Kids who have certain kinds of special needs, (such as ADHD, or an autism spectrum disorder), struggle with social skills. Many special needs programs will include lessons on the proper way to respond to certain social situations, as well as a way to practice those skills. The intentions behind these types of lessons are good. However, the reality is that social skills that are practiced within a closed, safe, classroom environment are not always something that a child will understand how to adapt to a real world experience with his or her peers.

It can be extremely difficult for teachers to encourage their students to practice social skills with students who are not a part of the special needs program, when the school is outside for recess. The special education program at a school in Arizona has come up with a unique, and brilliant, solution to the problem. They used a grant of $1,864 to create a school store. The items that are sold at the store will generate enough income to make the grant money become a self sustaining program.

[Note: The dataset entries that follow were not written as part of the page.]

Ca -13.596 10.871 8.16
F -20.242 9.364 9.362
F -9.498 -1.301 9.523
F -12.228 1.359 9.481
F -9.51 1.379 9.518
F -14.958 4.082 9.467
F -12.232 4.085 9.481
F -9.502 4.085 9.525
F -17.677 6.8 9.503
F -14.971 6.797 9.516
F -12.278 6.797 9.516
F -9.592 6.807 9.508
F -17.601 9.526 9.526
F -14.942 9.511 9.52
Ca -13.593 2.719 10.846
Ca -19.021 8.189 10.799
Ca -10.89 -0.001 10.874
Ca -16.316 5.432 10.884
Ca -10.878 5.438 10.874
F -12.247 1.366 12.162
F -14.952 4.071 12.159
F -12.245 4.069 12.162
F -17.677 6.802 12.217
F -14.958 6.796 12.235
Ca -13.598 5.389 13.621
F -15.093 4.216 14.815

A periodic cell (39 Ca and 80 F atoms, charge -2), relaxed in r2SCAN:
119
Lattice="-5.4383 8.1575 8.1575 -8.1575 8.1575 -5.4383 -8.1575 -5.4383 8.1575" pbc="T T T"
F -6.655 6.652 -3.946
Ca -8.158 5.478 -2.759
F -6.796 4.077 -1.358
F -4.077 4.081 -1.364
F -9.511 6.801 -1.289
F -6.803 6.804 -1.307
F -9.512 9.508 -1.289
Ca -8.158 2.727 -0.008
Ca -2.687 2.688 0.002
Ca -10.874 5.436 0.004
Ca -5.432 5.441 -0.017
Ca -8.16 8.154 0.017
Ca -10.877 10.872 0.005
F -6.822 1.367 1.367
F -4.147 1.357 1.357
F -12.163 4.062 1.362
F -9.477 4.082 1.36
F -6.783 4.079 1.358
F -4.078 4.086 1.361
F -12.231 6.782 1.363
F -9.514 6.79 1.398
F -6.791 6.791 1.358
F -12.23 9.478 1.367
F -9.523 9.51 1.399
F -12.241 12.166 1.369
F -1.509 1.503 1.503
Ca -8.158 -0.008 2.727
Ca -2.687 0.002 2.688
Ca -10.849 2.717 2.717
Ca -5.423 2.723 2.723
Ca -13.632 5.39 2.716
Ca -8.135 5.445 2.734
Ca -10.877 8.137 2.74
Ca -13.593 10.859 2.723
F -6.786 6.81 4.028
F -6.796 -1.358 4.077
F -4.077 -1.364 4.081
F -12.163 1.362 4.062
F -9.477 1.36 4.082
F -6.783 1.358 4.079
F -4.078 1.361 4.087
F -12.165 4.066 4.066
F -9.481 4.08 4.08
F -6.782 4.08 4.08
F -4.071 4.081 4.082
F -14.968 6.849 4.067
F -12.241 6.783 4.086
F -9.512 6.791 4.094
F -14.962 9.519 4.086
F -12.239 9.479 4.087
F -9.523 9.514 4.095
F -14.951 12.184 4.073
F -12.243 12.166 4.076
F -14.819 4.212 4.212
F -15.098 14.823 4.225
Ca -10.874 0.004 5.436
Ca -5.432 -0.017 5.441
Ca -13.632 2.716 5.391
Ca -8.135 2.734 5.445
Ca -16.322 5.397 5.397
Ca -10.877 5.438 5.439
Ca -13.619 8.143 5.432
Ca -16.322 10.894 5.436
Ca -10.88 10.873 5.441
Ca -8.158 -2.759 5.478
Ca -5.432 5.48 5.48
Ca -8.122 8.161 5.487
F -6.655 -3.946 6.652
F -6.935 6.665 6.665
F -9.511 -1.289 6.801
F -6.803 -1.307 6.804
F -12.231 1.363 6.782
F -9.514 1.397 6.79
F -6.791 1.358 6.791
F -6.786 4.028 6.81
F -14.968 4.067 6.849
F -12.241 4.086 6.783
F -9.512 4.094 6.791
F -17.682 6.795 6.796
F -14.972 6.797 6.797
F -12.273 6.797 6.797
F -9.588 6.811 6.811
F -17.675 9.516 6.791
F -14.971 9.519 6.798
F -12.277 9.517 6.795
F -9.59 9.514 6.815
F -17.676 12.241 6.796
F -14.958 12.235 6.8
Ca -10.877 2.74 8.137
Ca -13.619 5.432 8.143
Ca -8.16 0.017 8.154
Ca -8.122 5.486 8.161
Ca -16.33 8.154 8.154
Ca -10.905 8.16 8.16
Ca -19.066 10.875 8.189
F -20.245 9.374 9.374
F -9.512 -1.289 9.508
F -12.23 1.367 9.478
F -9.523 1.399 9.51
F -14.962 4.086 9.519
F -12.239 4.087 9.48
F -9.523 4.095 9.514
F -17.675 6.79 9.516
F -14.971 6.798 9.519
F -12.277 6.795 9.517
F -9.59 6.815 9.515
F -17.606 9.519 9.52
F -14.932 9.51 9.51
Ca -10.877 0.005 10.872
Ca -13.593 2.723 10.86
Ca -16.322 5.436 10.894
Ca -10.88 5.441 10.873
Ca -19.066 8.189 10.875
F -12.241 1.369 12.166
F -14.951 4.073 12.184
F -12.243 4.076 12.166
F -17.676 6.796 12.241
F -14.958 6.8 12.235
F -15.098 4.225 14.823

The perfect supercell (40 Ca and 80 F atoms), relaxed in HSEsol:
120
Lattice="-5.3992 8.0988 8.0988 -8.0988 8.0988 -5.3992 -8.0988 -5.3992 8.0988" pbc="T T T"
F -6.749 6.749 -4.049
Ca -8.099 5.399 -2.699
F -6.749 4.049 -1.35
F -4.05 4.05 -1.35
F -9.449 6.749 -1.35
F -6.749 6.749 -1.35
F -9.449 9.449 -1.35
Ca 0 0 0
Ca -8.099 2.7 0
Ca -2.7 2.7 0
Ca -10.799 5.399 0
Ca -5.399 5.399 0
Ca -8.099 8.099 0
Ca -10.799 10.799 0
F -12.148 9.449 1.35
F -6.749 1.35 1.35
F -4.05 1.35 1.35
F -1.35 1.35 1.35
F -12.148 4.049 1.35
F -9.449 4.049 1.35
F -6.749 4.049 1.35
F -4.05 4.049 1.35
F -12.148 6.749 1.35
F -9.449 6.749 1.35
F -6.749 6.749 1.35
F -9.449 9.449 1.35
F -12.148 12.148 1.35
Ca -8.099 0 2.7
Ca -2.7 0 2.7
Ca -10.799 2.7 2.7
Ca -5.399 2.7 2.7
Ca -13.498 5.399 2.7
Ca -8.099 5.399 2.7
Ca -10.799 8.099 2.7
Ca -13.498 10.799 2.7
F -6.749 -1.35 4.05
F -4.05 -1.35 4.05
F -12.148 1.35 4.05
F -9.449 1.35 4.05
F -6.749 1.35 4.05
F -4.05 1.35 4.05
F -14.848 4.049 4.05
F -12.148 4.05 4.05
F -9.449 4.05 4.05
F -6.749 4.049 4.05
F -4.05 4.049 4.05
F -14.848 6.749 4.05
F -12.148 6.749 4.05
F -9.449 6.749 4.05
F -6.749 6.749 4.05
F -14.848 9.449 4.05
F -12.148 9.449 4.05
F -9.449 9.449 4.05
F -14.848 12.148 4.05
F -12.148 12.148 4.05
F -14.848 14.848 4.05
Ca -8.099 -2.7 5.399
Ca -10.799 0 5.399
Ca -5.399 0 5.399
Ca -13.498 2.7 5.399
Ca -8.099 2.7 5.399
Ca -16.198 5.399 5.399
Ca -10.799 5.399 5.399
Ca -5.399 5.399 5.399
Ca -13.498 8.099 5.399
Ca -8.099 8.099 5.399
Ca -16.198 10.799 5.399
Ca -10.799 10.799 5.399
F -6.749 -4.049 6.749
F -9.449 -1.35 6.749
F -6.749 -1.35 6.749
F -12.148 1.35 6.749
F -9.449 1.35 6.749
F -6.749 1.35 6.749
F -14.848 4.049 6.749
F -12.148 4.049 6.749
F -9.449 4.05 6.749
F -6.749 4.05 6.749
F -17.548 6.749 6.749
F -14.848 6.749 6.749
F -12.148 6.749 6.749
F -9.449 6.749 6.749
F -6.749 6.749 6.749
F -17.548 9.449 6.749
F -14.848 9.449 6.749
F -12.148 9.449 6.749
F -9.449 9.449 6.749
F -17.548 12.148 6.749
F -14.848 12.148 6.749
Ca -8.099 0 8.099
Ca -10.799 2.7 8.099
Ca -13.498 5.399 8.099
Ca -8.099 5.399 8.099
Ca -16.198 8.099 8.099
Ca -10.799 8.099 8.099
Ca -18.897 10.799 8.099
F -9.449 -1.35 9.449
F -12.148 1.35 9.449
F -9.449 1.35 9.449
F -14.848 4.049 9.449
F -12.148 4.049 9.449
F -9.449 4.05 9.449
F -17.548 6.749 9.449
F -14.848 6.749 9.449
F -12.148 6.749 9.449
F -9.449 6.749 9.449
F -20.247 9.449 9.449
F -17.548 9.449 9.449
F -14.848 9.449 9.449
Ca -10.799 0 10.799
Ca -13.498 2.7 10.799
Ca -16.198 5.399 10.799
Ca -10.799 5.399 10.799
Ca -18.897 8.099 10.799
F -12.148 1.35 12.148
F -14.848 4.049 12.149
F -12.148 4.049 12.148
F -17.548 6.749 12.148
F -14.848 6.749 12.148
F -14.848 4.05 14.848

Students who have special needs “work” at the school store during recess. Each one has a very specific job. One student “rings up” purchases and makes change. Another puts the items into a bag for the customer to take with them. Another job involves stocking the store and making sure there are plenty of items accessible for customers to browse through.

One student acts as “Security” by making sure that the students who are waiting in line to be able to do some shopping are not causing problems. The “Security” job also involves kicking out students who shoplift (if the situation happens), and acting as a Greeter. Other kids are hired to answer customers questions about products.

Items include everything from fun shaped erasers, to glittery notebooks, to packages of stickers. There are colorful pencils and small, decorative, notepads. Students pay anywhere from ten cents to around $1.50 for these items. The customers are comprised mostly of students who are not from the special needs classes, but from the larger, “typical” student population.

Having a job at the school store requires the students who have special needs to practice appropriate social interaction with children who are of a similar age to them. Some of the students in the program are hearing impaired, have learning disabilities, or cognitive disabilities. Working at the store also requires students to use their math skills.

Another great thing about the school store is that it is a fun way to teach job skills. The individual tasks that students do at the school store are similar in many ways to tasks that teenagers and adults will be required to do at a real job in “the real world”. This gives the special needs students in this school a concrete, hands on, example of what to expect when they get their first jobs.